Which of these shows have you seen, or performed in? People always have such interesting stories about these.
My favorites are Little Me, particularly the scene in which the Principal Male, in character as Otto Schnitzler, has a conversation with "himself" in a bathroom stall.
I also loved The Threepenny Opera I saw in which the Narrator played multiple smaller roles, a la Reefer Madness... is that standard?

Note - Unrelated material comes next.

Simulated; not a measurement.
{"material": "amorphous Si₈₅Al₉B₆ oxynitride with 62% N", "family": "silicate glasses and oxynitrides", "design": {"base": "Si", "second": "B", "second_percent": 6, "third": "Al", "third_percent": 9, "fourth": null, "fourth_percent": 0, "nitrogen": 62}, "nominal_atomic_percent": {"Al": 3.64, "B": 2.43, "N": 36.89, "O": 22.61, "Si": 34.42}, "method": "One cell of this glass, which learned potentials quenched from the melt and DFT then relaxed. One cell's values scatter about the glass's. Springs kept the hot anions from pairing. So fast a quench leaves more disorder than a real glass has, and the composition may really crystallise or unmix. VASP then calculated the cells in r²SCAN+rVV10 at one k-point, without spin. A cell counts as relaxed if no force is over 0.15 eV/Å. A learned potential proposes how the ions follow a strain or a field, and directions in which it slides are pinned. That can leave one cell's modulus a fifth too high. The moduli are Voigt's averages, an upper bound. Neighbours are counted within 1.32 times the cation's usual distance to its three nearest anions, and their means are over the cations. The mean bond length averages each kind of bond's median. The formation energy is from the elements' crystals and molecules, whose runs had their own cutoff and k-meshes, with no correction. The electrons' responses are plain r²SCAN's. The spectrum is of independent electrons on a finer mesh, with the empty bands raised by HSE06's shift. Tauc's line is fitted where α is 30,000 to 200,000 per cm, and no gap is given where it ends well below the cells' lowest transitions. The index is at 633 nm, from ε∞ in a finite field, with that spectrum's dispersion.", "check_against_measurements": {"summary": "Against measurements on dense films and bulk glasses of oxides and oxynitrides, this method's mean error, and its root-mean-square error in a change, were: density 1% low and 5% (45 cases); Young's modulus 18% low and 21% (29 cases); index 1% high and 3% (34 cases); dielectric constant κ 3% low and 37% (76 cases); Tauc gap 13% low and 23% (31 cases, and 1 with no value). Over amorphous materials of all sorts, they were 1% high and 2% for 50 bond lengths, and 1% high and 13% for 53 coordination numbers. No formation energy or thermal conductivity was compared.", "properties": {"density": {"bar": "met", "least_change_taken_as_resolved": "12%"}, "Young's modulus": {"bar": "missed, with an error in a change of 21% (23% among films), against a bar of 11% and 64% for predicting no change", "least_change_taken_as_resolved": "26%"}, "refractive index": {"bar": "missed, with an error in a change of 4.1% among films, against a bar of 3.5% and 19% for predicting no change", "least_change_taken_as_resolved": "7%"}, "dielectric constant κ": {"bar": "missed, with an error in a change of 37% (45% among films), against a bar of 15% and 90% for predicting no change", "least_change_taken_as_resolved": "57%"}, "Tauc gap": {"bar": "missed, with an error in a change of 23%, against a bar of 9% and 39% for predicting no change", "least_change_taken_as_resolved": "26%"}, "mean bond length": {"bar": "missed, with an error in a change of 2.7% among films, against a bar of 2% and 22% for predicting no change", "least_change_taken_as_resolved": "4%"}, "mean coordination number": {"bar": "missed, with an error in a change of 13% (15% among films), against a bar of 10% and 69% for predicting no change", "least_change_taken_as_resolved": "17%"}}}, "caution": "Some of these results are doubtful; see the notes after them.", "atoms_in_the_cell": {"Al": 4, "B": 2, "N": 36, "O": 23, "Si": 34}, "density_g_per_cm3": 2.845, "youngs_modulus_gpa": 181.143, "mean_coordination": 3.975, "mean_bond_length_angstrom": 1.707, "formation_energy_ev_per_atom": -1.726, "static_dielectric_constant": 6.88, "refractive_index": 1.836, "tauc_gap_ev": 5.101, "bulk_modulus_gpa": 122.24, "shear_modulus_gpa": 72.282, "electronic_dielectric_constant": 3.295, "hse06_gap_between_levels_at_gamma_ev": 4.253, "failures": [], "structure_from_the_learned_potential": {"cubic_cell_side_angstrom": 10.467, "positions_angstrom": {"Al": [[9.155, 0.259, 1.884], [5.849, 5.789, 4.831], [2.536, 6.764, 5.374], [9.626, 2.459, 4.688]], "B": [[7.058, 1.494, 3.667], [4.932, 7.595, 2.51]], "N": [[5.66, 4.012, 5.183], [4.454, 2.375, 0.892], [7.561, 0.439, 2.763], [5.883, 1.708, 6.543], [9.347, 5.853, 7.683], [3.657, 3.416, 3.447], [4.518, 1.037, 8.795], [9.338, 3.861, 1.73], [3.286, 8.575, 9.709], [5.319, 7.532, 1.079], [5.383, 6.361, 3.107], [10.27, 1.359, 3.088], [9.365, 8.889, 1.701], [7.619, 3.772, 7.129], [7.764, 8.149, 3.866], [5.539, 1.463, 3.748], [5.656, 8.567, 8.714], [9.601, 4.22, 5.289], [7.977, 8.287, 7.057], [1.787, 10.113, 7.252], [1.978, 8.252, 1.616], [5.382, 10.168, 0.202], [0.239, 1.231, 5.548], [3.417, 3.082, 6.762], [6.323, 9.698, 5.168], [9.857, 6.4, 3.265], [0.793, 6.367, 5.717], [0.673, 9.098, 9.964], [7.801, 2.2, 4.644], [6.739, 6.063, 8.475], [9.906, 10.223, 7.858], [7.607, 6.139, 5.435], [2.079, 9.901, 4.206], [8.715, 8.193, 9.387], [10.336, 6.534, 0.67], [7.607, 5.628, 1.368]], "O": [[1.452, 4.848, 7.858], [1.053, 2.234, 7.982], [10.074, 9.268, 4.185], [3.154, 8.197, 6.122], [2.702, 0.325, 0.561], [1.285, 7.454, 8.056], [4.273, 8.692, 3.036], [5.063, 4.943, 0.5], [6.52, 3.259, 2.119], [1.473, 2.957, 1.653], [7.528, 3.691, 9.982], [2.279, 5.383, 1.888], [5.367, 3.545, 8.718], [3.904, 0.319, 5.863], [4.001, 6.481, 8.128], [2.27, 6.214, 10.112], [7.332, 0.186, 8.566], [9.681, 1.423, 0.649], [5.613, 7.285, 6.15], [1.185, 4.298, 3.91], [3.619, 5.429, 5.397], [2.994, 3.497, 9.411], [2.31, 7.145, 3.75]], "Si": [[7.689, 3.907, 1.141], [8.426, 9.499, 8.195], [7.063, 9.638, 3.698], [2.72, 9.705, 5.861], [10.393, 2.446, 1.7], [9.374, 8.099, 3.259], [6.807, 2.951, 5.832], [1.579, 6.587, 1.082], [7.245, 7.852, 5.579], [5.948, 6.002, 1.501], [0.511, 6.041, 7.308], [5.368, 0.615, 5.287], [2.143, 9.287, 0.29], [2.616, 8.581, 3.182], [0.509, 0.195, 4.212], [4.405, 3.671, 10.22], [6.915, 4.309, 8.586], [4.922, 8.562, 10.301], [5.493, 7.123, 7.801], [2.18, 3.417, 7.955], [3.981, 3.874, 5.204], [5.804, 10.3, 8.959], [0.57, 0.901, 7.138], [0.764, 9.189, 8.256], [4.689, 2.245, 7.598], [5.0, 2.625, 2.599], [4.167, 0.897, 0.076], [8.516, 5.028, 6.308], [8.217, 7.006, 8.239], [9.317, 5.65, 1.79], [0.095, 5.389, 4.515], [2.786, 7.159, 8.951], [9.823, 8.166, 0.235], [2.203, 3.992, 2.698]]}}, "structure_relaxed_by_dft": {"cubic_cell_side_angstrom": 10.452, "positions_angstrom": {"Al": [[9.142, 0.255, 1.871], [5.796, 5.782, 4.85], [2.552, 6.75, 5.369], [9.611, 2.46, 4.681]], "B": [[7.055, 1.498, 3.651], [4.929, 7.583, 2.51]], "N": [[5.656, 3.995, 5.19], [4.442, 2.377, 0.893], [7.553, 0.439, 2.751], [5.874, 1.692, 6.542], [9.326, 5.854, 7.666], [3.654, 3.403, 3.44], [4.501, 1.047, 8.789], [9.333, 3.85, 1.722], [3.272, 8.566, 9.689], [5.323, 7.519, 1.074], [5.379, 6.35, 3.111], [10.254, 1.355, 3.081], [9.359, 8.875, 1.702], [7.616, 3.761, 7.12], [7.761, 8.136, 3.86], [5.536, 1.451, 3.747], [5.639, 8.559, 8.691], [9.58, 4.222, 5.276], [7.957, 8.29, 7.044], [1.775, 10.1, 7.237], [1.98, 8.236, 1.615], [5.366, 10.153, 0.2], [0.256, 1.248, 5.54], [3.407, 3.086, 6.75], [6.314, 9.667, 5.152], [9.856, 6.39, 3.258], [0.81, 6.347, 5.708], [0.664, 9.083, 9.951], [7.795, 2.186, 4.64], [6.721, 6.053, 8.462], [9.884, 10.224, 7.856], [7.568, 6.139, 5.442], [2.081, 9.893, 4.195], [8.699, 8.189, 9.37], [10.321, 6.521, 0.658], [7.6, 5.612, 1.365]], "O": [[1.452, 4.85, 7.851], [1.046, 2.233, 7.984], [10.063, 9.255, 4.199], [3.145, 8.185, 6.126], [2.691, 0.321, 0.577], [1.275, 7.447, 8.041], [4.279, 8.694, 3.028], [5.056, 4.94, 0.5], [6.523, 3.229, 2.113], [1.481, 2.939, 1.64], [7.522, 3.681, 9.964], [2.275, 5.371, 1.888], [5.36, 3.543, 8.705], [3.895, 0.32, 5.856], [3.988, 6.463, 8.116], [2.266, 6.197, 10.091], [7.309, 0.2, 8.558], [9.68, 1.41, 0.636], [5.585, 7.278, 6.137], [1.184, 4.272, 3.902], [3.659, 5.434, 5.376], [2.995, 3.494, 9.393], [2.327, 7.138, 3.751]], "Si": [[7.684, 3.895, 1.14], [8.406, 9.498, 8.18], [7.062, 9.619, 3.682], [2.709, 9.691, 5.854], [10.384, 2.438, 1.69], [9.368, 8.089, 3.257], [6.802, 2.935, 5.829], [1.578, 6.574, 1.078], [7.212, 7.86, 5.566], [5.941, 5.994, 1.508], [0.502, 6.031, 7.294], [5.363, 0.605, 5.286], [2.13, 9.271, 0.29], [2.624, 8.573, 3.175], [0.512, 0.2, 4.21], [4.403, 3.666, 10.204], [6.912, 4.303, 8.57], [4.912, 8.547, 10.285], [5.477, 7.115, 7.788], [2.174, 3.416, 7.946], [3.981, 3.858, 5.192], [5.783, 10.288, 8.947], [0.563, 0.906, 7.131], [0.754, 9.184, 8.249], [4.675, 2.238, 7.585], [4.992, 2.606, 2.596], [4.15, 0.898, 0.081], [8.491, 5.031, 6.29], [8.197, 7.004, 8.221], [9.309, 5.64, 1.782], [0.105, 5.377, 4.505], [2.774, 7.15, 8.934], [9.808, 8.156, 0.233], [2.205, 3.974, 2.689]]}}, "notes_on_the_results": {"known_limit": "Over the 6 cells of amorphous Si₈₅Al₉B₆ oxynitride with 62% N, 2 of the 15 B atoms have only two neighbours. The learned potential's fast quench often leaves such atoms, so boron's coordination here, and the properties that depend on it, needn't be a real glass's."}, "run_times": ["melt and quench on the learned potential PET-MAD-S 1.6 (with VASP's single points, to correct its pressure), 6 runs (99 to 101 atoms): 5,025 to 6,547 s each on 4 vCPUs (AMD EPYC).", "r²SCAN+rVV10 relaxation in VASP, 6 runs (99 to 101 atoms): 244 to 641 s each on 16 vCPUs (AMD EPYC).", "r²SCAN response to a field in VASP, 4 runs (99 to 101 atoms): 540 to 1,094 s each on 16 vCPUs (AMD EPYC, Intel Xeon).", "r²SCAN+rVV10 force constants in VASP, 4 runs (99 to 101 atoms): 472 to 533 s each on 16 vCPUs (AMD EPYC).", "r²SCAN+rVV10 elastic constants in VASP, 6 runs (99 to 101 atoms): 588 to 836 s each on 16 vCPUs (AMD EPYC, Intel Xeon).", "HSE06 levels in VASP, 4 runs (99 to 101 atoms): 67 to 133 s each on 16 vCPUs (AMD EPYC).", "r²SCAN optical spectrum in VASP, 4 runs (99 to 101 atoms): 553 to 647 s each on 16 vCPUs (AMD EPYC, Intel Xeon)."]}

I've done both "Greater Tuna" and "A Tuna Christmas" in the Arles track. Lots of fun, but I all I really remember was being completely exhausted. Never a free moment for the 2 hours they roll. Every time you walk offstage you're seized by the dressers and wiggle your way into the costumes and then run to the next entrance with milliseconds to spare. If an actor drops lines or jumps or whatnot, backstage explodes into chaos.
The 39 Steps is kind of an extreme example of actors playing many roles.

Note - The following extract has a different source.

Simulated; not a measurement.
{"material": "amorphous B₀.₆Y₀.₄O₁.₅ on 4H-SiC", "family": "amorphous insulators on GaN and silicon carbide", "design": {"channel": "4H-SiC", "host": "B", "guest": "Y", "share": 0.4, "nitrogen": 0}, "what": "one periodic stack of amorphous B₀.₆Y₀.₄O₁.₅ and 4H-SiC(0001), with two interfaces", "formula": "Y17B25C120H24O75Si120", "method": "Quenched from the melt with the learned potential PET-MAD, and partly relaxed in r²SCAN with the channel's inner planes held. The barriers use this stack's line-up, HSE06 edges for the channel, and dielectric-dependent PBE0 edges for the vibrating glass. The channel is two mirrored halves, whose backs are capped with hydrogen and face each other across a gap.", "check_against_measurements": {"summary": "Barriers for holes were compared with 18 photoemission values from three groups, mostly of simple oxides on GaN. A change of insulator within one group's values was 0.63 eV off, against 1.03 eV for predicting no change, but among the metal oxides alone it was hardly better than predicting no change. Barriers for electrons failed the same check (1.6 eV off, no better than no change), and oxynitrides, the interface's own dipole and the other properties are unchecked.", "properties": {"barrier for holes": {"bar": "missed, with an error in a change of 0.63 eV, where 0.5 was allowed and predicting no change gives 1.03", "least_change_taken_as_resolved": "0.65 eV"}}, "failed": {"barrier for electrons": "an error in a change of 1.63 eV, against a bar of 0.50 and 1.60 for predicting no change"}}, "known_limit": "Against 12 measured cases on GaN and SiC, ten of this method's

When I see the phrase "the ____ estate", I imagine a vast mansion in the country full of monocled men and high-collared women receiving letters about productions across the country and doing spit-takes at whatever they contain.
-Kad
In Little Shop of Horrors, the actor who plays Orin the Dentist also plays several different characters (one of them a woman) during "The Meek Shall Inherit".
"You drank a charm to kill John Proctor's wife! You drank a charm to kill Goody Proctor!" - Betty Parris to Abigail Williams in Arthur Miller's The Crucible
I did a children's theatre production of Seussical (TYA version, or course) with a 9 person cast, I got the distint pleasure of playing both the Cat in the Hat AND Wickersham #2.
I hour show. 15 costume changes.
"If this is going to be a Christian nation that doesn't help the poor, either we have to pretend that Jesus was just as selfish as we are, or we've got to acknowledge that He commanded us to love the poor and serve the needy without condition and then admit that we just don't want to do it." -Stephen Colbert
When I did "Ragtime" I played JP Morgan (<------) and was in the ensemble, sometimes as JP Morgan and sometimes as a random immigrant. I'd say I had at least 5 costume changes. I played 3 roles (each with a different costume) in "Saturday Night," "City of Angels," and "Gypsy." Playing many roles seems to be my specialty...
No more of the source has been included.